#### Task prompt
Begin at the line containing "In experiments on" in the entries below and end at the line containing "Q: What does PBEsol+DMFT"; transcribe that range exactly and nothing outside it.

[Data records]

※ ※ ※

Calculated properties

At the LDA level, trigonal MoReS$_3$Se (No. 156) (at 6 GPa) shows a density of states within about 0.2 eV of the Fermi level of 0.514 states/eV per atom. According to PBE+D3(BJ), orthorhombic MgInAlO$_4$ (magnesium indium aluminum oxide) (No. 74) has a mean electron mass of 0.30 electron masses. At the PBE level, monoclinic InAl$_5$As$_6$ (indium aluminum arsenide) (No. 8) (on the lattice of InAl5P6) shows a computed band gap of 1.43 eV. According to r2SCAN, tetragonal tungsten disilicide (No. 139) has an energy relative to the P6222 structure of -72.14 meV/atom. At the LDA level, orthorhombic TiZr$_2$Ta$_5$Si$_4$ (titanium zirconium tantalum silicide) (No. 35) shows a volume of 16.0 Å³ per atom. At the AM05 level, cubic Sr$_2$RuBiO$_6$ (strontium ruthenium bismuth oxide) (No. 225) (remark: not the ground state) shows a largest spin moment on one atom of 1.896 μB. According to r2SCAN, monoclinic HfTi$_3$VN$_5$ (hafnium titanium vanadium nitride) (No. 8) (+2% biaxial strain in the (100) plane) has a density of states within about 0.2 eV of the Fermi level of 0.365 states/eV per atom and a mean in-plane stress, positive in tension of 10.41 GPa. According to PBE, rhombohedral BaZrS$_2$ (barium zirconium sulfide) (No. 166) (+1.5% uniaxial strain along [1-100]) has a lattice constant a of 3.980 Å, a lattice constant c of 20.84 Å, a density of 5.150 g/cm³, a mean distance to the nearest neighbour of 2.775 Å, a shortest distance from S to its first shell of neighbours of 2.668 Å and a longest distance from S to its first shell of neighbours of 2.680 Å. According to PBE, ZnSnN2 (R3m) (+2.25% biaxial strain in the (11-20) plane) has an energy relative to the unstrained cell of 9.993 meV/atom and a mean in-plane stress, positive in tension of 5.088 GPa. At the MACE-MPA-0 (machine-learned potential) level, Ni3Cu3Sn2 (Pm) (+1.5% uniaxial strain along [001], other dimensions held) shows an energy relative to the unstrained cell of 1.690 meV/atom and a uniaxial stress, positive in tension of 2.571 GPa. At the PBE level, monoclinic Ru$_2$Ta$_2$CN$_3$ (No. 12) shows a density of states within about 0.2 eV of the Fermi level of 0.442 states/eV per atom. At the PBEsol level, Ti2PdNiSi4 (Pm) (+6.75% shear strain between [010] and [001]) shows a mean distance to the nearest neighbour of 2.343 Å, a shortest distance from Si to its first shell of neighbours of 2.267 Å and a longest distance from Si to its first shell of neighbours of 3.037 Å.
Calculated properties

Compound, Symmetry, Case, Functional, Remark, Result, measured
tetragonal HfO4Ti, P-42_1m, -, r2SCANh, -, computed band gap E_g 3.6 eV, "HfO4Ti (orthorhombic, Pbcn): optical gap 3.42 eV (film, annealed, indirect allowed transition, XPS Hf:Ti 0.38:0.62, optical absorption)"
tetragonal FeNiPt2, P4/mmm, uniaxial [001] strain of -1%, DFT (PBE), -, magnetization M 1.2 μB per atom, -
orthorhombic HgRbSe, Cmcm, -, DFT (PBE), -, computed band gap E_g 0.0 eV, -
monoclinic Ba2F8FeMn, P2_1/m, -, PBE+U, -, formation energy -3.5 eV/atom, -
α-Ti, P63/mmc, -, DFT-LDA, doubtful, average Fermi velocity 2.443 10⁵ m/s, -
cubic BeGaPt2, Fm-3m, -, SevenNet-0 (machine-learned potential), -, V/N 13 Å^3/atom, -
FeMnB, Fmmm, -, DFT (PBE), doubtful, unit-cell parameter c 7.181 Å, -
Se, C2/m, -, HSE06+D3(BJ), -, computed band gap E_g 0.0 eV, Se (P3121): band gap 1.79 eV
orthorhombic Au2S3, Fdd2, -, DFT (PBE), doubtful: the gap is so narrow that the bands may be crossed or inverted, computed band gap E_g 0.1 eV, -
orthorhombic As2TaW, Pmm2, -, PET-OMat-S (machine-learned potential), -, lowest optical-branch frequency at the BZ center (negative for an imaginary mode) 75.79 cm^-1, -
wurtzite MgSe, P6_3mc, -, DFT (PBE), -, formation energy -1.3 eV/atom, MgSe (phase not stated): formation enthalpy -1.41 eV/atom (298 K)
W2Mo2S5Se3, -, sheet, HSE06@PBE, -, computed band gap E_g 2.1 eV, -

{"formula": "CaYAlO4", "sg": "I4mm", "xc": "r2SCAN meta-GGA", "volume [Å³/atom]": 11}
{"formula": "CuIrO2", "sg": "Pmmm", "xc": "r2SCAN meta-GGA", "energy of formation [eV/atom]": -0.6}
{"formula": "ScNi2Pd4", "sg": "P21/m", "case": "(010) surface", "xc": "r2SCAN meta-GGA", "surface energy [J/m2]": 1.8}
{"formula": "LiFeGa2", "sg": "Fm-3m", "xc": "r2SCAN meta-GGA", "shear modulus [GPa]": 44, "Young's modulus [GPa]": 112}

* wurtzite silicon carbide, from an initial WZ structure: r2SCAN+D3(BJ) (remark: doubtful: it includes the strain energy of another functional's geometry) ΔEf -0.38 eV per atom; vs measured: SiC (phase not stated): formation enthalpy = -65.3 kJ/mol, or -0.338 eV/atom (298 K, marked uncertain)
* KScCuO₃ (space group Imm2): DFT (LDA) (remark: doubtful: it includes the strain energy of another functional's geometry) ΔEf -2.11 eV per atom
* K₂Ca₂AsBi (space group P4mm): DFT (LDA) ΔEf -0.83 eV per atom
* Hg₂SnSe₂Te (space group Imm2): DFT-PBE (remark: doubtful: it includes the strain energy of another functional's geometry) ΔEf -0.18 eV per atom
* LiScS₂ (space group R3̄m): DFT-PBEsol ΔEf -1.83 eV per atom
* MoSiC₂ (space group P3m1): DFT-PBEsol (remark: doubtful: it includes the strain energy of another functional's geometry) ΔEf 0.18 eV per atom
* LuGaGe (space group P6̄m2): MACE-MPA-0 (machine-learned potential) ΔEf -0.48 eV per atom
* Sb₄SeTe₅ (space group Cm): r2SCAN+D3(BJ) ΔEf -0.12 eV per atom
* NbWS₂Se₂ (space group P3m1): r2SCAN+rVV10 (remark: doubtful: it includes the strain energy of another functional's geometry) ΔEf -0.91 eV per atom
* HfTi₄Nb₂N₇ (space group R3m): DFT-PBEsol (remark: doubtful: it includes the strain energy of another functional's geometry) ΔEf -1.69 eV per atom
* La2TiFeO6 (space group P4/mmm): DFT-r2SCAN (remark: doubtful: it includes the strain energy of another functional's geometry) ΔEf -3.17 eV per atom
* Ta₄C₃ (space group R3m): WC (remark: doubtful: it includes the strain energy of another functional's geometry) ΔEf -0.65 eV per atom
* Pb₂BiTaO₆ (space group Amm2): r2SCAN+rVV10 ΔEf -1.86 eV per atom
* GaAlPBi (space group P1): MS2 (remark: doubtful: it includes the strain energy of another functional's geometry) ΔEf -0.14 eV per atom
* ReSTe (space group R3m): PBE+D3(BJ) ΔEf -0.10 eV per atom
* SrPbZrTiO₆ (space group Pmm2): MACE-MPA-0 (machine-learned potential) ΔEf -2.93 eV per atom
* Sn2Pt2S7Se (space group Cm): DFT-PBE ΔEf -0.38 eV per atom
* Mo₄SSeTe₆ (space group P3m1): rev-vdW-DF2 ΔEf -0.34 eV per atom
* cadmium silicon phosphide (space group R3m): PET-MAD-S 1.6 (machine-learned potential) ΔEf -0.06 eV per atom; vs measured: CdSiP2 (I-42d): formation enthalpy = -108.8 kJ/mol, or -0.2819 eV/atom
* CdSnO₂ (space group P4mm): MACE-MPA-0 (machine-learned potential) (remark: doubtful: it includes the strain energy of another functional's geometry) ΔEf -1.11 eV per atom
* AgAuCo₂In₈ (space group P422): DFT-PBE (remark: doubtful: it includes the strain energy of another functional's geometry) ΔEf 0.08 eV per atom
* CaCdLi10 (space group P6/mmm): DFT (LDA) ΔEf 0.06 eV per atom
* EuRh₆Ge₄ (space group P6̄m2): PBE+U ΔEf -0.65 eV per atom
* KLaHf₂O₆ (space group Amm2): DFT-PBE ΔEf -3.33 eV per atom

Simulation summary

Q: What does r2SCAN+D3(BJ) give for a $\mathrm{v_{O}}^{0}$ center (site 3 of 8) in monoclinic HfTi$_{2}$VO$_{8}$ (Cm) (36-atom cell, from the pure elements) (remark: doubtful: it includes the strain energy of another functional's geometry)?
A: The defect formation energy is 5.0 eV.

Task: estimate the HSE03+SOC result for the (010) surface of AuAsTe (Cm) (10.0 Å film).
Answer: work function 4.8 eV

Q: What does HSE06 give for the tetragonal Fe$_{2}$Co$_{3}$Pt$_{5}$(110) surface (P4/mmm) (5.7 Å film) (remark: doubtful: the cells may be in different spin or electronic states, so their differences needn't come from the stated change)?
A: The net moment is 1.6 μB/atom.

Task: estimate the PBEsol result for a neutral Cu-on-S antisite (next to 2 Cu, 1 Ga and 1 Mn) in CuMnGaS3 (P1) (36-atom cell).
Answer: theoretical widest gap near the Fermi level 0.386 eV and theoretical gap between filled and empty levels 0.386 eV

Q: What does PBEsol give for a $\mathrm{Fe_{Ta}}$ center (14-fold site) in tetragonal Ta$_{2}$Se (P4/nmm) (1 in 16)?
A: The density of states within about 0.4 eV of the Fermi level is 0.634 states/eV per atom, the spin polarisation near the Fermi level is 2.08 %, the net spin moment of the cell is 2.857 μB and the largest spin moment on one atom is 2.447 μB.

Task: estimate the optB88-vdW result for a $\mathrm{W_{Cr}}$ center in C11b Cr$_{2}$Al (I4/mmm) (1 in 18).
Answer: density of states within about 0.4 eV of the Fermi level 0.786 states/eV per atom

Q: What does PBEsol give for Si substituting for Ga (7-fold site) in Ba4Ga2O (P21/m) (1 in 8)?
A: The density of states within about 0.4 eV of the Fermi level is 0.738 states/eV per atom.

In experiments on Cu3Nb2O8 (P-1), the ordered moment is 0.69 μB (triclinic, polar helicoidal magnetic phase, powder, for Cu, 1.6 K).
Q: What does AK13 give for Cu3Nb2O8 (P-1) (remark: not the ground state)?
A: The largest spin moment on one atom is 0.644 μB.

Q: What does r²SCAN give for a neutral V-on-Y antisite in scheelite-type YVO4 (I41/a) (24-atom cell) (remark: doubtful: differences from other cells or methods may come from unequal k-meshes, smearings or other settings)?
A: The largest spin moment on one atom is 1.601 μB.

Task: estimate the PBEsol result for Sr2Ag3GaSn4 (P-4m2).
Answer: volume 25 Å³/atom

Q: What does PBEsol+DMFT give for a $\mathrm{Mo_{In}}^{0}$ center in orthorhombic In$_{2}$SnMoO$_{8}$ (Cmmm) (24-atom cell)?
A: The largest lasting moment of a d shell in the paramagnet is 0.858 μB and the largest instantaneous moment of a d shell is 1.659 μB.

Task: estimate the HSE06 result for BeSiP2 (Pmn21).
Answer: hole mass (harmonic mean over directions) 0.447 m_e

※ ※ ※

#### Task solution
In experiments on Cu3Nb2O8 (P-1), the ordered moment is 0.69 μB (triclinic, polar helicoidal magnetic phase, powder, for Cu, 1.6 K).
Q: What does AK13 give for Cu3Nb2O8 (P-1) (remark: not the ground state)?
A: The largest spin moment on one atom is 0.644 μB.

Q: What does r²SCAN give for a neutral V-on-Y antisite in scheelite-type YVO4 (I41/a) (24-atom cell) (remark: doubtful: differences from other cells or methods may come from unequal k-meshes, smearings or other settings)?
A: The largest spin moment on one atom is 1.601 μB.

Task: estimate the PBEsol result for Sr2Ag3GaSn4 (P-4m2).
Answer: volume 25 Å³/atom

Q: What does PBEsol+DMFT give for a $\mathrm{Mo_{In}}^{0}$ center in orthorhombic In$_{2}$SnMoO$_{8}$ (Cmmm) (24-atom cell)?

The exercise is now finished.